• [INSTRUCTIONS]
A: According to the web page on probability distributions, how many possible outcomes does a Bernoulli trial have?
B: List the three bulleted things that the web page on probability distributions gives after the words "the following things also meet the prerequisites of the Bernoulli trial".

• [DOCUMENT SECTION]
········
Aditya Singh
Gradient Ascent

Gradient Ascent

Demystifying Probability Distributions(Part - 2)

Demystifying Probability Distributions(Part - 2)

Aditya Singh's photo
Aditya Singh
·Oct 18, 2021·

8 min read

Continuing from where we left off in the previous part of the statistics series, let's talk about the remaining probability distributions, starting with the binomial distribution.

Binomial Distribution

Bernoulli Trial

Bernoulli trial is a random experiment that has exactly two possible outcomes and the probability of each outcome remains the same each time the experiment is conducted.

\[ P(X = x) = \begin{cases} p &\text{if } 1 \\ (1 - p) &\text{if } 0 \end{cases} \]

A coin flip is an example of an experiment with a binary outcome. Coin flips meet the other requirement as well — the outcome of each individual coin flip is independent of all the others. The outcomes of the experiment don’t need to be equally likely as they are with flips of a fair coin, the following things also meet the prerequisites of the Bernoulli trial:

  • The answer to a True or False question
  • Winning or losing a game of Blackjack
  • Attempting to convince visitors of a website to buy a product, the yes or no outcome is whether they make a purchase.
········
• [DATA EXTRACT]

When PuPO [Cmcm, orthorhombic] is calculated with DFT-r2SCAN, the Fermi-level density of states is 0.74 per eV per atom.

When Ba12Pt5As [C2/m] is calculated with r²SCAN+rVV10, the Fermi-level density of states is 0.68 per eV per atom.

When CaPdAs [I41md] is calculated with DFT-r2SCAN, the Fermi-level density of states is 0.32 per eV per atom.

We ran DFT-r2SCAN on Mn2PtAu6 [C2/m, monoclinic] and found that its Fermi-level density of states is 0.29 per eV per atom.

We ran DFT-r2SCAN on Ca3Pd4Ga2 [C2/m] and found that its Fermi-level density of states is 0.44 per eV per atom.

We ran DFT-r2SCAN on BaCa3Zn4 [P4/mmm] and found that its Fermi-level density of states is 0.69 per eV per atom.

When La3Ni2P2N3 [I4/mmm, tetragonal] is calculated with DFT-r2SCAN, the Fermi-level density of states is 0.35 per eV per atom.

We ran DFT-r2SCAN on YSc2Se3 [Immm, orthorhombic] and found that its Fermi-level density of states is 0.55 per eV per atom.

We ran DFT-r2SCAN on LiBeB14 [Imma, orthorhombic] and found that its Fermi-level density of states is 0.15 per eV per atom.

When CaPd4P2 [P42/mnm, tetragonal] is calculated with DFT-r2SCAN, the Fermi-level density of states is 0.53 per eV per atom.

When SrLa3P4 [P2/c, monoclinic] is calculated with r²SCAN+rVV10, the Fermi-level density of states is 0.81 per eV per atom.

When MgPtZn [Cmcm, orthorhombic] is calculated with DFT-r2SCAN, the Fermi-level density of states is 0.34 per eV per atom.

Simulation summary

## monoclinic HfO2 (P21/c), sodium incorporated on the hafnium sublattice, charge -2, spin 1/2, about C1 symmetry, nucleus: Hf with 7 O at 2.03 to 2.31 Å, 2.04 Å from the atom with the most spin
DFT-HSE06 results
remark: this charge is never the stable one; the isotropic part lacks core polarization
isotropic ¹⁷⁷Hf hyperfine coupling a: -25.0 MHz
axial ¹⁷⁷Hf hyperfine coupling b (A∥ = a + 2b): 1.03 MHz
········
• [ANSWERS FOR THE EXERCISE]
A: Exactly two.

B:
- The answer to a True or False question
- Winning or losing a game of Blackjack
- Attempting to convince visitors of a website to buy a product, the yes or no outcome is whether they make a purchase.